Total Merchant is an investment vehicle seeking opportunities in the U.S. metals and commodities market. Total Merchant is controlled by Chung Sheng Huang, the chairman of the board and managing director of Ye Chiu Group, a leading recycler and producer of aluminum and aluminum alloys and a prominent Asian scrap metal recycler with facilities in China and Malaysia.
Under the terms of the merger agreement, Metalico reports, a subsidiary of Total Merchant will merge with Metalico, making Metalico a wholly owned subsidiary of Total Merchant. The merger is subject to certain closing conditions, including approval of the merger agreement by holders of a majority of Metalico’s outstanding common stock and other customary conditions. However, no regulatory approval is required, the company says.
The transaction is expected to close in the third quarter of 2015; however, the dates for Metalico’s stockholder meeting to vote on the agreement and for closing the merger have not yet been determined. The merger agreement has a termination date of Sept. 21, 2015, however, and Metalico says it has agreed with its senior lenders that the deal should be completed by Aug. 31, 2015.
Under the terms of the agreement, Metalico says it has agreed not to solicit alternative proposals for acquisition. However, Metalico can consider unsolicited proposals pursuant to the exercise of its board of directors’ fiduciary duties, with Total Merchant having customary rights to match any proposal.
If Metalico terminates the deal to accept a different proposal, it would be required to pay Total Merchant a termination fee of roughly $2.2 million (corresponding to 3.6 percent of the value of the fully diluted equity). In addition, Total Merchant has agreed to a penalty of just over $3 million (corresponding to 5 percent of the fully-diluted equity) if it fails to close the transaction, assuming all closing conditions have been satisfied.
Metalico says Total Merchant also has indicated that it intends to retain Metalico’s management and all other personnel.

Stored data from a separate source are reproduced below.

Relaxed structures: Si2Ge3C

Biaxial strain was applied to Si2Ge3C in the (001) plane. Positive strain is tensile. Indices refer to the conventional cell of the ordered crystal (Imm2). The atoms and the rest of the lattice relaxed, so that the only stress is the imposed one.

Si2Ge3C (Imm2), relaxed in MS-B86bl (VASP):
{"group": "Imm2", "cell": {"a": 3.687, "b": 11.162, "c": 5.244}, "sites": [["C", "2b", 0, 0.5, 0.2539], ["Ge", "2a", 0, 0, 0.5464], ["Ge", "4d", 0, 0.3537, 0.4732], ["Si", "4d", 0, 0.1648, 0.2516]]}

Si2Ge3C (Imm2), -0.5% biaxial strain in the (001) plane, relaxed in r2SCAN (our DFT code):
{"group": "Imm2", "cell": {"a": 3.663, "b": 11.063, "c": 5.259}, "sites": [["C", "2b", 0, 0.5, 0.7464], ["Ge", "2a", 0, 0, 0.4523], ["Ge", "4d", 0, 0.3527, 0.5269], ["Si", "4d", 0, 0.1641, 0.7487]]}

Si2Ge3C (Imm2), -0.5% biaxial strain in the (001) plane, relaxed in PBEsol (our DFT code):
{"group": "Imm2", "cell": {"a": 3.649, "b": 11.051, "c": 5.255}, "sites": [["C", "2b", 0, 0.5, 0.7476], ["Ge", "2a", 0, 0, 0.4505], ["Ge", "4d", 0, 0.3532, 0.5281], ["Si", "4d", 0, 0.164, 0.7478]]}

Si2Ge3C (Imm2), -0.5% biaxial strain in the (001) plane, relaxed in MS-B86bl (VASP):
{"group": "Imm2", "cell": {"a": 3.668, "b": 11.105, "c": 5.263}, "sites": [["C", "2b", 0, 0.5, 0.745], ["Ge", "2a", 0, 0, 0.4516], ["Ge", "4d", 0, 0.3524, 0.5279], ["Si", "4d", 0, 0.1639, 0.7488]]}

Si2Ge3C (Imm2), -0.5% biaxial strain in the (001) plane, relaxed in HSE06 (our DFT code):
{"group": "Imm2", "cell": {"a": 3.655, "b": 11.059, "c": 5.258}, "sites": [["C", "2b", 0, 0.5, 0.7471], ["Ge", "2a", 0, 0, 0.4512], ["Ge", "4d", 0, 0.3532, 0.5274], ["Si", "4d", 0, 0.1641, 0.7485]]}

Si2Ge3C (Imm2), +0.5% biaxial strain in the (001) plane, relaxed in r2SCAN (our DFT code):
{"group": "Imm2", "cell": {"a": 3.699, "b": 11.174, "c": 5.222}, "sites": [["C", "2b", 0, 0.5, 0.7461], ["Ge", "2a", 0, 0, 0.453], ["Ge", "4d", 0, 0.353, 0.5266], ["Si", "4d", 0, 0.1645, 0.7488]]}

Si2Ge3C (Imm2), +0.5% biaxial strain in the (001) plane, relaxed in PBEsol (our DFT code):
{"group": "Imm2", "cell": {"a": 3.686, "b": 11.162, "c": 5.214}, "sites": [["C", "2b", 0, 0.5, 0.2526], ["Ge", "2a", 0, 0, 0.5488], ["Ge", "4d", 0, 0.3535, 0.4722], ["Si", "4d", 0, 0.1645, 0.2521]]}

Si2Ge3C (Imm2), +0.5% biaxial strain in the (001) plane, relaxed in MS-B86bl (VASP):
{"group": "Imm2", "cell": {"a": 3.705, "b": 11.217, "c": 5.227}, "sites": [["C", "2b", 0, 0.5, 0.2541], ["Ge", "2a", 0, 0, 0.5462], ["Ge", "4d", 0, 0.3538, 0.4733], ["Si", "4d", 0, 0.1649, 0.2515]]}

Si2Ge3C (Imm2), +0.5% biaxial strain in the (001) plane, relaxed in HSE06 (our DFT code):
{"group": "Imm2", "cell": {"a": 3.692, "b": 11.17, "c": 5.221}, "sites": [["C", "2b", 0, 0.5, 0.7468], ["Ge", "2a", 0, 0, 0.4519], ["Ge", "4d", 0, 0.3535, 0.5271], ["Si", "4d", 0, 0.1646, 0.7486]]}

Si2Ge3C (Imm2), +1% biaxial strain in the (001) plane, relaxed in r2SCAN (our DFT code):
{"group": "Imm2", "cell": {"a": 3.718, "b": 11.23, "c": 5.203}, "sites": [["C", "2b", 0, 0.5, 0.7459], ["Ge", "2a", 0, 0, 0.4533], ["Ge", "4d", 0, 0.3531, 0.5265], ["Si", "4d", 0, 0.1647, 0.7489]]}

Si2Ge3C (Imm2), +1% biaxial strain in the (001) plane, relaxed in PBEsol (our DFT code):
{"group": "Imm2", "cell": {"a": 3.704, "b": 11.217, "c": 5.193}, "sites": [["C", "2b", 0, 0.5, 0.7472], ["Ge", "2a", 0, 0, 0.4516], ["Ge", "4d", 0, 0.3537, 0.5276], ["Si", "4d", 0, 0.1647, 0.7479]]}

Si2Ge3C (Imm2), +1% biaxial strain in the (001) plane, relaxed in MS-B86bl (VASP):
{"group": "Imm2", "cell": {"a": 3.724, "b": 11.273, "c": 5.21}, "sites": [["C", "2b", 0, 0.5, 0.7458], ["Ge", "2a", 0, 0, 0.454], ["Ge", "4d", 0, 0.354, 0.5266], ["Si", "4d", 0, 0.1651, 0.7486]]}

Si2Ge3C (Imm2), +1% biaxial strain in the (001) plane, relaxed in HSE06 (our DFT code):
{"group": "Imm2", "cell": {"a": 3.71, "b": 11.225, "c": 5.202}, "sites": [["C", "2b", 0, 0.5, 0.7466], ["Ge", "2a", 0, 0, 0.4522], ["Ge", "4d", 0, 0.3536, 0.527], ["Si", "4d", 0, 0.1648, 0.7486]]}

Si2Ge3C (Imm2), +1% biaxial strain in the (001) plane, other dimensions held, relaxed in r2SCAN (our DFT code):
{"group": "Imm2", "cell": {"a": 3.718, "b": 11.23, "c": 5.24}, "sites": [["C", "2b", 0, 0.5, 0.7455], ["Ge", "2a", 0, 0, 0.4532], ["Ge", "4d", 0, 0.353, 0.5265], ["Si", "4d", 0, 0.1646, 0.7491]]}

Si2Ge3C (Imm2), +1% biaxial strain in the (001) plane, other dimensions held, relaxed in PBEsol (our DFT code):
{"group": "Imm2", "cell": {"a": 3.704, "b": 11.217, "c": 5.235}, "sites": [["C", "2b", 0, 0.5, 0.7467], ["Ge", "2a", 0, 0, 0.4514], ["Ge", "4d", 0, 0.3535, 0.5277], ["Si", "4d", 0, 0.1645, 0.7482]]}

Si2Ge3C (Imm2), +1% biaxial strain in the (001) plane, other dimensions held, relaxed in MS-B86bl (VASP):
{"group": "Imm2", "cell": {"a": 3.724, "b": 11.273, "c": 5.244}, "sites": [["C", "2b", 0, 0.5, 0.7455], ["Ge", "2a", 0, 0, 0.454], ["Ge", "4d", 0, 0.354, 0.5265], ["Si", "4d", 0, 0.165, 0.7488]]}

Si2Ge3C (Imm2), +1% biaxial strain in the (001) plane, other dimensions held, relaxed in HSE06 (our DFT code):
{"group": "Imm2", "cell": {"a": 3.71, "b": 11.225, "c": 5.239}, "sites": [["C", "2b", 0, 0.5, 0.7462], ["Ge", "2a", 0, 0, 0.4521], ["Ge", "4d", 0, 0.3535, 0.527], ["Si", "4d", 0, 0.1646, 0.7488]]}
Relaxed crystal structures

Li2Mo3Te4 (R3), relaxed in r2SCAN+rVV10:
{"group": "R3", "cell": {"a": 10.938, "c": 11.864}, "sites": [["Mo", "9b", 0.1483, 0.0127, 0.0943], ["Mo", "9b", 0.8517, 0.9868, 0.9128], ["Te", "9b", 0.2784, 0.3062, 0.1085], ["Te", "9b", 0.7227, 0.6926, 0.8984], ["Te", "3a", 0, 0, 0.2881], ["Te", "3a", 0, 0, 0.7215], ["Li", "9b", 0.1571, 0.3152, 0.334], ["Li", "3a", 0, 0, 0.5057]]}

Li2Mo3Te4 (P-1), relaxed in r2SCAN+rVV10:
{"group": "P-1", "cell": {"a": 7.419, "b": 7.365, "c": 7.484, "alpha": 90.69, "beta": 97.29, "gamma": 98.25}, "sites": [["Mo", "2i", 0.2414, 0.9576, 0.087], ["Mo", "2i", 0.0879, 0.243, 0.9533], ["Mo", "2i", 0.9681, 0.0755, 0.2373], ["Te", "2i", 0.3809, 0.1377, 0.7939], ["Te", "2i", 0.8072, 0.3689, 0.1109], ["Te", "2i", 0.1246, 0.7803, 0.3954], ["Te", "2i", 0.321, 0.2892, 0.2802], ["Li", "2i", 0.7859, 0.5626, 0.4247], ["Li", "1e", 0.5, 0.5, 0], ["Li", "1f", 0.5, 0, 0.5]]}

Li3Mo6Te8 (P1), no spin, relaxed in r2SCAN+rVV10:
{"group": "P1", "cell": {"a": 7.391, "b": 7.402, "c": 7.395, "alpha": 96.35, "beta": 97.11, "gamma": 97.41}, "sites": [["Mo", "1a", 0.24, 0.955, 0.078], ["Mo", "1a", 0.0856, 0.2333, 0.9553], ["Mo", "1a", 0.9634, 0.0762, 0.2337], ["Mo", "1a", 0.7538, 0.0255, 0.9038], ["Mo", "1a", 0.9091, 0.7474, 0.0268], ["Mo", "1a", 0.0305, 0.904, 0.7483], ["Te", "1a", 0.3795, 0.1235, 0.7964], ["Te", "1a", 0.8048, 0.3711, 0.1188], ["Te", "1a", 0.1308, 0.7934, 0.3746], ["Te", "1a", 0.3048, 0.2973, 0.2985], ["Te", "1a", 0.6146, 0.8569, 0.1875], ["Te", "1a", 0.1896, 0.6099, 0.8575], ["Te", "1a", 0.8694, 0.186, 0.6073], ["Te", "1a", 0.6817, 0.6867, 0.6893], ["Li", "1a", 0.9309, 0.5163, 0.4964], ["Li", "1a", 0.4817, 0.4841, 0.0244], ["Li", "1a", 0.4924, 0.0302, 0.4751]]}

Li2MoTe2 (R-3c), relaxed in r2SCAN+rVV10:
{"group": "R-3c", "cell": {"a": 12.207, "c": 33.883}, "sites": [["Mo", "36f", 0.1153, 0.1337, 0.0325], ["Te", "36f", 0.2854, 0.0375, 0.0327], ["Te", "12c", 0, 0, 0.1037], ["Te", "18e", 0.3577, 0, 0.25], ["Te", "6a", 0, 0, 0.25], ["Li", "36f", 0.2556, 0.1389, 0.2304], ["Li", "36f", 0.1265, 0.2393, 0.1371]]}

Na2Mo3Te4 (P-1), relaxed in r2SCAN+rVV10:
{"group": "P-1", "cell": {"a": 7.602, "b": 7.515, "c": 8.031, "alpha": 89.7, "beta": 98.31, "gamma": 98.99}, "sites": [["Mo", "2i", 0.2368, 0.9554, 0.0808], ["Mo", "2i", 0.0888, 0.2402, 0.9563], ["Mo", "2i", 0.9742, 0.0693, 0.2193], ["Te", "2i", 0.3722, 0.1317, 0.806], ["Te", "2i", 0.8237, 0.3624, 0.1075], ["Te", "2i", 0.118, 0.7816, 0.3686], ["Te", "2i", 0.3163, 0.2774, 0.2659], ["Na", "2i", 0.7522, 0.5414, 0.4235], ["Na", "1e", 0.5, 0.5, 0], ["Na", "1f", 0.5, 0, 0.5]]}

K2Mo3Te4 (Pm-3m), relaxed in r2SCAN:
{"group": "Pm-3m", "cell": {"a": 8.335}, "sites": [["Mo", "6e", 0.2227, 0, 0], ["Te", "8g", 0.2358, 0.2358, 0.2358], ["K", "3c", 0, 0.5, 0.5], ["K", "1b", 0.5, 0.5, 0.5]]}

K2MoTe2 (Cmce), relaxed in r2SCAN:
{"group": "Cmce", "cell": {"a": 23.314, "b": 13.366, "c": 13.466}, "sites": [["Mo", "8d", 0.0793, 0, 0], ["Mo", "8f", 0, 0.0674, 0.1238], ["Mo", "8f", 0, 0.875, 0.0673], ["Te", "16g", 0.092, 0.1974, 0.0529], ["Te", "16g", 0.0927, 0.9444, 0.1951], ["Te", "8f", 0, 0.1545, 0.344], ["Te", "8d", 0.27, 0, 0], ["K", "8f", 0, 0.348, 0.154], ["K", "16g", 0.1323, 0.1894, 0.3001], ["K", "8c", 0.25, 0.25, 0], ["K", "8e", 0.25, -0.0342, 0.25], ["K", "8d", 0.4109, 0, 0]]}

Li2Mo3Te4 (P-1), no spin, relaxed in r2SCAN+rVV10:
{"group": "P-1", "cell": {"a": 7.366, "b": 7.419, "c": 7.484, "alpha": 97.29, "beta": 90.69, "gamma": 98.25}, "sites": [["Li", "1a", 0, 0, 0], ["Li", "1f", 0.5, 0, 0.5], ["Li", "2i", 0.0624, 0.2859, 0.4246], ["Mo", "2i", 0.257, 0.412, 0.0467], ["Mo", "2i", 0.4245, 0.5319, 0.7627], ["Mo", "2i", 0.4576, 0.7415, 0.0871], ["Te", "2i", 0.1311, 0.6928, 0.8891], ["Te", "2i", 0.2108, 0.179, 0.7197], ["Te", "2i", 0.2803, 0.6245, 0.3954], ["Te", "2i", 0.3623, 0.1191, 0.2061]]}

MoTe2 (P-62c), relaxed in r2SCAN+rVV10:
{"group": "P-62c", "cell": {"a": 9.367, "c": 14.882}, "sites": [["Mo", "2b", 0, 0, 0.25], ["Mo", "6h", 0.429, 0.1426, 0.25], ["Mo", "6h", 0.5696, 0.8582, 0.25], ["Te", "4f", "1/3", "2/3", 0.1287], ["Te", "12i", 0.7604, 0.8104, 0.1301], ["Te", "12i", 0.9036, 0.5234, 0.1289]]}

MoTe2 (P-62c), relaxed in r2SCAN:
{"group": "P-62c", "cell": {"a": 9.424, "c": 15.596}, "sites": [["Mo", "2b", 0, 0, 0.25], ["Mo", "6h", 0.4288, 0.1428, 0.25], ["Mo", "6h", 0.5708, 0.8576, 0.25], ["Te", "4f", "1/3", "2/3", 0.135], ["Te", "12i", 0.7613, 0.8099, 0.1355], ["Te", "12i", 0.9043, 0.5236, 0.135]]}

Relaxed structures from a DFT study of interstitial H at the asymmetric 70° grain boundary (10 -6 -4 1)/(8 -6 -2 -9) in hcp Ru

They can include metastable forms and reference structures, such as a clean host or a free molecule. Learned potentials proposed many of the starting structures, and made any amorphous part.

The boundary with its guests taken out again (Ru236), relaxed in r2SCAN:
236
Lattice="9.7382 0 0.007 4.1066 10.3436 0.0103 1.8618 -5.058 32.1925" pbc="T T T"
Ru 10.279 10.178 0.027
Ru 6.544 8.134 0.322
Ru 3.91 8.487 0.29
Ru 9.914 6.444 0.541
Ru 2.799 6.115 0.569
Ru 8.797 4.07 0.798
Ru 6.177 4.414 0.778
Ru 2.449 2.377 1.019
Ru 5.062 2.043 1.079
Ru 1.318 0.011 1.343
Ru 8.415 0.346 1.313
Ru 8.787 8.667 1.613
Ru 11.403 8.318 1.674
Ru 7.657 6.282 1.924
Ru 5.03 6.625 1.887
Ru 3.935 4.25 2.137
Ru 11.056 4.585 2.091
Ru 9.94 2.192 2.389
Ru 7.308 2.549 2.404
Ru 6.167 0.194 2.702
Ru 3.553 0.506 2.662
Ru 3.913 8.855 2.923
Ru 6.504 8.492 2.984
Ru 9.933 6.801 3.242
Ru 12.533 6.493 3.276
Ru 8.821 4.405 3.435
Ru 6.181 4.758 3.484
Ru 5.058 2.385 3.74
Ru 2.451 2.701 3.715
Ru 8.393 0.699 3.945
Ru 1.336 0.347 4.004
Ru 8.846 9 4.228
Ru 11.422 8.708 4.413
Ru 7.618 6.651 4.538
Ru 5.021 7.044 4.637
Ru 3.937 4.628 4.747
Ru 11.018 4.889 4.75
Ru 9.966 2.521 4.976
Ru 7.295 2.911 5.073
Ru 3.575 0.812 5.367
Ru 6.171 0.504 5.488
Ru 8.768 4.874 5.96
Ru 12.254 6.792 5.997
Ru 9.733 7.277 5.991
Ru 6.958 8.705 5.99
Ru 6.142 5.236 6.224
Ru 5.002 2.847 6.252
Ru 8.629 0.197 6.428
Ru 2.347 2.882 6.494
Ru 1.362 0.334 6.587
Ru 4.391 8.417 6.68
Ru 3.67 4.98 7.168
Ru 9.49 2.484 7.34
Ru 10.786 4.953 7.438
Ru 11.326 8.768 7.378
Ru 6.968 1.918 7.662
Ru 7.721 6.888 7.797
Ru 4.753 -1.056 8
Ru 7.95 4.328 8.141
Ru 4.213 1.547 8.151
Ru 5.142 6.587 8.465
Ru 6.208 8.963 8.529
Ru 5.486 3.936 8.579
Ru 1.652 1.345 8.782
Ru 12.169 6.319 9
Ru 2.76 3.62 9.065
Ru 8.801 0.898 9.23
Ru 13.316 8.623 9.245
Ru 9.537 5.894 9.521
Ru 6.157 0.5 9.702
Ru 9.948 3.285 9.669
Ru 10.675 8.299 9.796
Ru 6.909 5.535 10.095
Ru 7.298 2.829 10.155
Ru 3.553 0.113 10.271
Ru 8.045 7.901 10.268
Ru 4.674 2.489 10.643
Ru 4.303 5.165 10.573
Ru 10.683 -0.208 10.81
Ru 5.43 7.549 10.879
Ru 11.443 4.813 11.145
Ru 11.816 2.151 11.23
Ru 8.048 -0.584 11.372
Ru 12.55 7.178 11.43
Ru 9.182 1.776 11.718
Ru 8.803 4.426 11.673
Ru 5.417 -0.947 11.903
Ru 9.921 6.802 11.956
Ru 6.543 1.407 12.234
Ru 6.178 4.042 12.206
Ru 2.818 -1.309 12.434
Ru 7.305 6.434 12.5
Ru 3.567 3.679 12.734
Ru 3.937 1.053 12.778
Ru 9.931 -1.669 12.994
Ru 4.682 6.063 13.026
Ru 11.05 0.688 13.312
Ru 10.67 3.311 13.272
Ru 7.31 -2.039 13.528
Ru 11.796 5.688 13.576
Ru 8.429 0.314 13.846
Ru 8.047 2.933 13.796
Ru 9.175 5.323 14.111
Ru 8.798 7.933 14.064
Ru 5.432 2.57 14.339
Ru 5.808 -0.049 14.379
Ru 6.552 4.953 14.645
Ru 6.173 7.568 14.599
Ru 3.186 -0.42 14.912
Ru 2.812 2.203 14.872
Ru 13.293 7.192 15.134
Ru 3.932 4.579 15.182
Ru 9.924 1.834 15.409
Ru 10.302 -0.778 15.455
Ru 11.047 4.212 15.716
Ru 10.669 6.827 15.673
Ru 7.305 1.468 15.949
Ru 7.682 -1.15 15.991
Ru 8.425 3.841 16.246
Ru 8.048 6.459 16.204
Ru 5.061 -1.519 16.522
Ru 4.683 1.097 16.479
Ru 5.427 6.086 16.74
Ru 5.805 3.475 16.786
Ru 11.798 0.729 17.013
Ru 2.436 -1.884 17.061
Ru 12.918 3.105 17.322
Ru 12.544 5.729 17.283
Ru 9.178 0.356 17.55
Ru 9.556 -2.259 17.595
Ru 9.922 5.358 17.816
Ru 10.298 2.738 17.856
Ru 6.931 -2.625 18.131
Ru 6.555 -0.014 18.083
Ru 7.3 4.995 18.349
Ru 7.683 2.376 18.398
Ru 3.933 -0.38 18.619
Ru 8.42 7.348 18.667
Ru 5.06 1.997 18.923
Ru 4.68 4.621 18.883
Ru 11.048 -0.755 19.168
Ru 5.798 6.978 19.201
Ru 11.792 4.256 19.417
Ru 12.163 1.63 19.461
Ru 8.425 -1.126 19.695
Ru 12.911 6.618 19.761
Ru 9.552 1.266 19.988
Ru 9.186 3.902 19.961
Ru 5.808 -1.493 20.239
Ru 10.312 6.256 20.291
Ru 6.927 0.882 20.522
Ru 6.547 3.533 20.477
Ru 3.179 -1.869 20.765
Ru 7.681 5.893 20.822
Ru 4.286 0.496 21.05
Ru 3.914 3.158 20.965
Ru 10.3 -2.24 21.316
Ru 5.047 5.517 21.385
Ru 11.427 0.143 21.622
Ru 11.056 2.819 21.551
Ru 7.684 -2.593 21.927
Ru 12.177 5.195 21.924
Ru 8.432 2.48 22.039
Ru 8.821 -0.227 22.1
Ru 5.055 -2.991 22.399
Ru 5.781 2.024 22.526
Ru 9.572 4.809 22.493
Ru 6.192 -0.586 22.674
Ru 2.413 -3.315 22.95
Ru 6.929 4.411 22.965
Ru 12.969 1.689 23.13
Ru 3.561 -1.01 23.195
Ru 14.077 3.964 23.413
Ru 10.243 1.373 23.616
Ru 9.521 -3.654 23.666
Ru 10.588 -1.278 23.73
Ru 11.516 3.762 24.043
Ru 7.78 0.981 24.054
Ru 10.977 6.365 24.195
Ru 8.009 -1.58 24.398
Ru 8.762 3.391 24.533
Ru 4.403 -3.46 24.817
Ru 4.944 0.356 24.757
Ru 6.239 2.825 24.854
Ru 12.06 0.328 25.027
Ru 11.338 -3.108 25.515
Ru 14.367 4.975 25.608
Ru 13.382 2.426 25.701
Ru 7.101 5.111 25.767
Ru 10.727 2.462 25.943
Ru 9.588 0.073 25.971
Ru 8.772 -3.396 26.205
Ru 5.996 -1.968 26.204
Ru 3.476 -1.484 26.198
Ru 6.961 0.434 26.235
Ru 9.558 4.805 26.707
Ru 12.155 4.497 26.827
Ru 8.435 2.398 27.122
Ru 5.763 2.788 27.219
Ru 4.711 0.419 27.444
Ru 11.793 0.681 27.448
Ru 10.709 -1.735 27.557
Ru 8.112 -1.343 27.657
Ru 4.308 -3.399 27.782
Ru 6.884 -3.692 27.967
Ru 14.393 4.961 28.191
Ru 7.336 4.609 28.25
Ru 13.279 2.607 28.48
Ru 10.672 2.923 28.454
Ru 9.549 0.551 28.711
Ru 6.908 0.904 28.76
Ru 3.197 -1.184 28.918
Ru 5.796 -1.492 28.953
Ru 9.225 -3.184 29.211
Ru 11.817 -3.547 29.271
Ru 12.177 4.803 29.533
Ru 9.563 5.114 29.493
Ru 8.422 2.759 29.791
Ru 5.789 3.116 29.806
Ru 4.674 0.724 30.104
Ru 11.795 1.059 30.058
Ru 10.7 -1.316 30.307
Ru 8.073 -0.973 30.271
Ru 4.327 -3.01 30.521
Ru 6.943 -3.359 30.582
Ru 7.314 4.962 30.882
Ru 14.411 5.298 30.852
Ru 10.668 3.266 31.115
Ru 13.281 2.932 31.176
Ru 9.553 0.894 31.417
Ru 6.933 1.238 31.397
Ru 12.931 -0.806 31.625
Ru 5.816 -1.135 31.654
Ru 11.819 -3.178 31.905
Ru 9.185 -2.825 31.873
Ru 5.451 -4.869 32.168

Metalico says its board has been investigating and evaluating strategic alternatives for the company’s future since early January. The directors chose Total Merchant’s offer after a review of several strategies, including continued independence as a public corporation, combinations or joint ventures with suitable partners or investors, sales of assets, sale of the company and analyses of several bids, including solicited and unsolicited proposals from competitors, industrial concerns and strategic investors.
Metalico’s investment bank, Gordian Group LLC, in-house counsel and Lowenstein Sandler LLP are advising the company on the transaction, while Total Merchant’s counsel, K&L Gates LLP, and RPA Advisors, are advising that company.
Metalico and its subsidiaries operate ferrous and nonferrous recycling facilities, including platinum group metals (PGM) and minor metals recycling facilities. Its operations, which include three automobile shredders, are in New York, Pennsylvania, Ohio, West Virginia, New Jersey and Mississippi.